Investing in her farm was an impossible dream. Naturally, Gamalibai did not own a borewell. She was dependent on rainfall for agriculture during the kharif, while the rabi crop was dependent on soil moisture or left to fate. When the monsoon failed, many of her family members were forced to migrate to Hyderabad or other distant towns to look for work as labourers on construction sites.
Those of her neighbours who could afford to drill borewells were not better off either. Groundwater exploitation in the area meant that drilling of borewells was risky and often led to heavy investment losses. The rural poor and marginalized farmers were the main sufferers due to the rampant overexploitation of groundwater by the richer farmers.
Is groundwater a common resource?
Yes, groundwater is a common pool resource and not something that belongs to each individual separately. It makes sense then that the most ethical and sustainable way of using it is to do it together as a community. Unfortunately, that's easier said than done. The ease with which a farmer can sink a borewell and pump up water makes it next to impossible to monitor and control a person's use of this resource. The only way this is possible is if it is driven by the farmers themselves. This means that a prosperous farmer has to make a conscious decision to dial back on using all the resources s/he can and instead distribute it among the other villagers.
As impossible as this might sound, it has happened in Malkaipeta Thanda.
WASSAN (Watershed Support Services and Activities Network), a network that works on resource management in Andhra Pradesh began to explore alternatives for conservation, efficient use, and equitable distribution of groundwater. They encouraged the village to pool the groundwater from farmers who had borewells and share it with all other farmers who don’t have access to water, thus providing critical irrigation to the rainfed crops.
Why did the borewell owners agree?
- They understood that pooling the borewells and sharing water would avoid competitive borewell drilling and further eliminate unnecessary investment and loss of capital.
- The borewell owners were assured irrigation for the area under crops at the time of the agreement, provided water intensive crops were not planted.
- Water saved by not planting water intensive crops would provide critical irrigation to the rainfed area, which included lands of both borewell owners and others.
- In case of a borewell failure, back-up arrangements were assured as the borewells were pooled.
- The community was also motivated to use micro irrigation systems (sprinklers and drips) thus further increasing the land that could be irrigated with a given amount of water.
WASSAN also facilitated the following:
Trained the village level institutions on community management of groundwater, which included monitoring water levels, borewell yields and regulations.
Improved the groundwater recharge through convergence with various other programmes and ensured protection of key recharge areas.
Reduced water losses by adopting effective irrigation systems and methods.
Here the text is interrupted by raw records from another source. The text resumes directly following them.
Estimates, from a fitted model

# ML-estimated mean atomic volume [Å³]; ML-estimated bulk modulus [GPa]; ML-estimated CTE [10⁻⁶/K]; ML-estimated shear modulus [GPa]; ML-estimated Debye characteristic temperature [kelvins]
LaAlFeSi3 is 17.28 109 12.1 70 430
VAgBAs2H3F10 is 13.09 17.4 24.0 7.8 210
Mo3H9I3O4F4 is 15.52 14.6 24.5 8.0 180
intermetallic Mo3Ni4 is 12.78 239 8.9 100 450
FeHgSBr is 24.2 29.1 24.1 12 150
barium magnesium iron oxide BaMgFe4O8 is 13.31 102 8.5 44 430
CoH3C5Br9O is 22.5 9.6 28.2 4.6 140
Sr2Si3SnO9 is 13.98 81 9.3 43 440
sodium nickel chloride NaNiCl3 is 21.7 23.7 27.1 11 230
NbB3H5OCl5 is 16.55 9.5 28.1 5.9 210
orthorhombic cesium yttrium thallium sulfide CsY2TlS4 (Cmcm) is 27.4 45.5 16.4 26 230
intermetallic EuRhGa5 is 18.51 84 14.5 47 290
NNa4TiI5O5Cl is 24.3 20.8 29.1 9 180
Ga2RhC4Br7O4 is 25.6 9.5 22.2 5.7 140
EuI3O9 is 15.24 46.5 19.2 22 240
Ag2HgGeS4 is 22.7 55 5.5 17 200
rubidium hexabromoplatinate (Rb2PtBr6) is 31.6 13.9 42.4 7.0 120
H10WC2Mo3N2O is 8.57 67 14.4 36 400
SbH6CN3F6 is 10.74 13.4 30.8 7.0 230
Tm2Cu2S5 is 20.1 74 10.3 31 270
Ba4Ti2SiS10 (Cmce) is 25.2 43.2 16.3 22 260
neodymium copper sulfide NdCuS3 is 19.65 77 13.3 33 300
tetragonal cesium magnesium arsenide CsMg4As3 (P4/mmm) is 26.6 30.1 20.3 21 270
CeTe5Au is 30.9 37.4 15.9 19 170
HgH3C2.97Si0.03O3 is 11.51 13.8 29.0 6.8 200
monoclinic B10ClF2NaO18Sr4 (P21/c) is 11.77 77 15.3 39 500
ZnC6H12N4I2O2 is 12.83 11.5 25.4 6.1 220
barium titanium vanadium sulfide Ba2TiVS6 is 22.5 54 20.4 26 270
A fitted model's guesses for real and hypothetical materials (not simulated directly).

Formula; Theory; Remark; Dens. [g cm⁻³]
a-Si₃₁Ge₁₆Se₂₉Te₂₄; ML-r2SCAN+rVV10; a learned potential made the glass; 4.07
amorphous Ti41Sn32Hf23Al4 oxide; ML-r2SCAN+rVV10; a learned potential made the glass; 6.18
amorphous Ni₄₄Al₄₃Nb₁₃ alloy; ML-r2SCAN meta-GGA; a learned potential made the glass; 6.24
a-Te₃₁Ge₇Se₆₂; ML-r2SCAN+rVV10; a learned potential made the glass; 4.80
amorphous Cu68B32 oxynitride with 12% N; ML-r2SCAN+rVV10; a learned potential made the glass; 4.40
amorphous 40.8Ta₂O₅-45.1TiO₂-14.1HfO₂ (mol%); ML-r2SCAN+rVV10; a learned potential made the glass; 6.81
amorphous Fe56B21Co23; ML-r2SCAN meta-GGA; a learned potential made the glass; 7.61
amorphous Ti₇₅Ni₁₂Ta₁₃ alloy; ML-r2SCAN meta-GGA; a learned potential made the glass; 6.68
amorphous 81TiO₂-16.1Nb₂O₅-3In₂O₃ (mol%); ML-r2SCAN+rVV10; a learned potential made the glass; 4.27
amorphous 50.4In₂O₃·49.6SnO₂; ML-r2SCAN+rVV10; a learned potential made the glass; 6.79
amorphous 75HfO₂-14.4Al₂O₃-10.6B₂O₃ (mol%); ML-r2SCAN+rVV10; a learned potential made the glass; 7.30
amorphous 72In₂O₃-28Ta₂O₅ (mol%); ML-r2SCAN+rVV10; a learned potential made the glass; 7.36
ML-r²SCAN+U predicts that TlBa2CoO5 (C2/c) has an energy of formation of -2.0 eV/atom. ML-r²SCAN predicts that C14H17NO3S (P21) (remark: without LO-TO splitting) has a top optical phonon of 3200 cm-1. ML-HSE06 predicts that a substitutional aluminum impurity at the germanium site (Al_Ge) in BaAg2GeSe4 (I222) (remark: further charges may be stable) has a transition level above valence band (0/-1) of 0.0 eV. ML-r²SCAN with HSE06 band edges gives the GaAs(001)–ScPt interface (remark: this method failed a lab check) an electron barrier of 0.4 eV. an ML model of a dielectric-dependent hybrid with spin–orbit coupling gives the β-La0.25Sc0.5Ga1.25O3/β-Al1.25In0.5Ga0.25O3 heterojunction on β-Ga2O3(−201) (remark: this method failed a lab check) an electron barrier from the first layer into the second of -0.1 eV. ML-r²SCAN gives amorphous (ZrO2)0.392(La2O3)0.157(PbO)0.301(Nb2O5)0.15 (remark: a learned potential made the glass) a static dielectric constant of 24. ML-r²SCAN+rVV10 with HSE06 band edges gives Fm-3m Au(100) on a Cmcm CaPtO3(011) substrate (remark: this method failed a lab check) an electron barrier of 1.8 eV. ML-r²SCAN+rVV10 with HSE06 band edges predicts that Im-3m Fe(100) on I4/mmm Ba2ZrS4(001) (remark: this method failed a lab check) has an electron barrier of -0.8 eV.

# Output of a DFT surrogate for possibly hypothetical materials (not calculations)

Within ML-r2SCAN+rVV10, the In_Na + Na_In antisite pair in monoclinic NaInSb4 [No. 5] (charge: 0) is found to have a formation energy of a pair of neighbouring anti-site defects of 0.72 eV.
The Si_S + S_Si antisite pair in tetragonal silicon disulfide (SiS2) [No. 122] (charge: 0) was studied in ML-r2SCAN+rVV10, where its formation energy of a pair of neighbouring anti-site defects equals 5.50 eV.
The Fe_Rh + Rh_Fe antisite pair in cubic Fe3RhO [No. 221] (charge: 0) was studied in ML-r2SCAN, where its formation energy of a pair of neighbouring anti-site defects equals 0.77 eV.
Within ML-r2SCAN, Sn and Zn on each other's sites in Zn2Sn3 [Cmce] (charge: 0) is found to have a formation energy of a pair of neighbouring anti-site defects of 0.54 eV.
Within ML-r2SCAN+rVV10, the Nb_Ta + Ta_Nb antisite pair in trigonal Ta2NbTe6 [No. 162] (charge: 0) is found to have a formation energy of a pair of neighbouring anti-site defects of 0.13 eV.
Ga and Pd on each other's sites in LaNd2Ga3Pd [Pnma] (charge: 0) was studied in ML-r2SCAN, where its formation energy of a pair of neighbouring anti-site defects equals 0.34 eV.
Within ML-r2SCAN, the Ra_Ag + Ag_Ra antisite pair in orthorhombic RaAg2SnS4 [No. 40] (charge: 0) is found to have a formation energy of a pair of neighbouring anti-site defects of 1.79 eV.
Within ML-r2SCAN, Fe and Tb on each other's sites in TbFe2B2 [I4/mmm] (charge: 0) is found to have a formation energy of a pair of neighbouring anti-site defects of 5.82 eV.
Within ML-r2SCAN, Cr and N on each other's sites in Cr3Pt2N2 [P-3m1] (charge: 0) is found to have a formation energy of a pair of neighbouring anti-site defects of 6.51 eV.
Within ML-r2SCAN+rVV10, As and Cr on each other's sites in CrAsS [P213] (charge: 0) is found to have a formation energy of a pair of neighbouring anti-site defects of 4.13 eV.
Within ML-r2SCAN, Pt and Ba on each other's sites in Ba3Zr4SiPt2O17 [P3m1] (charge: 0) is found to have a formation energy of a pair of neighbouring anti-site defects of 4.68 eV.
Within ML-r2SCAN+U, the Ba_La + La_Ba antisite pair in tetragonal BaLaNi2O6 [No. 123] (charge: 0) is found to have a formation energy of a pair of neighbouring anti-site defects of 0.44 eV.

ML-HSE06+D3 gives LiInSi₂P₄ (I4̄2m) a predicted least direct gap of 1.74 eV.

# Values estimated by a neural network (not simulated directly)

ML-r2SCAN+rVV10 run on LiSc3Se4 (space group I4/mmm, #139), (100)-oriented surface finished: E_surf = 0.66 J/m²
ML-r2SCAN run on Rb4PoO4 (space group P-1, #2), (01-1)-oriented surface finished: E_surf = 0.23 J/m²
ML-r2SCAN+rVV10 run on BePtBr6 (space group P-1, #2), (001)-oriented surface finished: E_surf = 0.12 J/m²
ML-r2SCAN run on Zn4MnS5 (space group Cm), (010) surface finished: E_surf = 0.55 J/m²
ML-r2SCAN run on Ca3Mo2C (space group C2/c, #15), (101)-oriented surface finished: E_surf = 0.76 J/m²
ML-r2SCAN run on Ba24RuMo7O48 (space group P-1, #2), (101)-oriented surface finished: E_surf = 0.60 J/m²
ML-r2SCAN run on Ag3Co(CN)6 (space group P-31m, #162), (0001)-oriented surface finished: E_surf = 0.27 J/m²
ML-r2SCAN run on Y2W2O7 (space group R3m, #160), (11-20)-oriented surface finished: E_surf = 1.37 J/m²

Within ML-r²SCAN+rVV10, amorphous Zn60Ge26W11Al3 oxide (remark: a learned potential made the glass) is found to have a density of 5.4 g/cm^3.
Within ML-r²SCAN+rVV10, melt-quenched amorphous (In2O3)0.515(SiO2)0.485 (remark: a learned potential made the glass) is found to have a density of 5.5 g/cm^3.
Within ML-r²SCAN+rVV10, amorphous Si49Sb18Se33 (remark: a learned potential made the glass) is found to have a density of 3.8 g/cm^3.
Within ML-r²SCAN+rVV10, melt-quenched amorphous Si0.51Al0.25Y0.24O0.7N0.7 (remark: a learned potential made the glass) is found to have a density of 3.6 g/cm^3.
Within ML-r²SCAN+rVV10, melt-quenched amorphous Al0.83Si0.17O0.63N0.63 (remark: a learned potential made the glass) is found to have a density of 3.1 g/cm^3.
amorphous Fe61P32B7 was studied in ML-DFT (r2SCAN) (remark: a learned potential made the glass), where its density equals 6.5 g/cm^3.
Within ML-r²SCAN+rVV10, amorphous Hf62Si38 oxynitride with 10% N (remark: a learned potential made the glass) is found to have a density of 6.8 g/cm^3.
amorphous In64As18W11Sc7 oxide was studied in ML-r²SCAN+rVV10 (remark: a learned potential made the glass), where its density equals 6.3 g/cm^3.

# Approximate values from a learned model for possibly hypothetical materials

We ran an ML model of a dielectric-dependent hybrid + SOC on β-Al0.75Ga1.25O3/β-Al0.25In0.25Ga1.5O3 on β-Al0.75In0.25GaO3(010) (remark: this method failed a lab check) and found that its CBO (β-Al0.25In0.25Ga1.5O3 relative to β-Al0.75Ga1.25O3) is -0.79 eV.
We ran an ML model of a dielectric-dependent hybrid + SOC on β-In0.25Ga1.75O3/β-Al0.75Ga1.25O3 on β-AlGaO3(010) (remark: this method failed a lab check) and found that its CBO (β-Al0.75Ga1.25O3 relative to β-In0.25Ga1.75O3) is 1.13 eV.
We ran an ML model of a dielectric-dependent hybrid + SOC on the LaScO3–Ba0.5Pb0.5Hf0.25Ti0.75O3 heterointerface grown on Ba0.5Pb0.5SnO3(001) (remark: this method failed a lab check) and found that its CBO (Ba0.5Pb0.5Hf0.25Ti0.75O3 relative to LaScO3) is -2.74 eV.
We ran an ML model of a dielectric-dependent hybrid + SOC on KTaO3/Na0.5Ag0.5TaO3 on La0.5Bi0.5Al0.25Sc0.75O3(001) (remark: this method failed a lab check) and found that its CBO (Na0.5Ag0.5TaO3 relative to KTaO3) is 0.29 eV.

Values estimated by a neural network for real and hypothetical materials (not calculations).

With ML-r²SCAN with HSE06 band edges, we obtain for N replacing O in Na₁₄Cd₂O₉ [P3̄, no. 147] (remark: further charges may be stable) a transition level above valence band (0/-1) of 2.6 eV.

Calculations on a vanadium-site vacancy in VO(NbO₄) [P4/n, no. 85] with ML-r²SCAN+rVV10 with HSE06 band edges (remark: further charges may be stable) yield a transition level above valence band (0/-1) of 1.6 eV.

With ML-r²SCAN with HSE06 band edges, we obtain for Li replacing Ge in GeCO₃ [Pnma, no. 62] (remark: further charges may be stable) a transition level above valence band (0/-1) of 1.2 eV.

Calculations on Cl on O's site in LaSb3O9 [Cmcm] with ML-r²SCAN with HSE06 band edges (remark: further charges may be stable) yield a transition level above valence band (0/-1) of 3.4 eV.

Calculations on Si replacing Se in Ge₄Se₉ [Pca2₁, no. 29] with ML-HSE (remark: further charges may be stable) yield a transition level above valence band (0/-1) of 1.8 eV.

With ML-DD-RSH-CAM, we obtain for Fe replacing Zn in LaZnAsO [P4/nmm, no. 129] (remark: further charges may be stable) a transition level above valence band (0/-1) of 1.1 eV.

With ML-HSE, we obtain for Rb vacancy in Rb4HfS4 [I-42m] (remark: further charges may be stable) a transition level above valence band (0/-1) of 0.8 eV.

With ML-r²SCAN with HSE06 band edges, we obtain for Li replacing Sr in Sr₂ZnO₃ [Pnma, no. 62] (remark: further charges may be stable) a transition level above valence band (0/-1) of 0.9 eV.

The following water sharing norms were part of the agreement:
Pooling of borewells through a common pipeline network for sharing.
Sharing of water among all irrespective of whether they owned the borewell.
Planning crops based on availability of water in agreement with the members.
Reducing the area under paddy cultivation.
Sharing the water to protect the kharif crop of non-borewell farmers.
Ensuring cultivation of acreage of borewell owner.
Creating a general fund for maintenance of pipeline, repairs etc.
Borewell owners contributed Rs. 200 per acre of irrigated land and others who used the water would pay Rs. 1000 per acre per year.
The farmers of Malkaipeta Thanda have realised that pooling resources leads to increased opportunities not just for poor farmers like Gamalibai, but also for their richer counterparts.
Will the rest of the country learn from their example?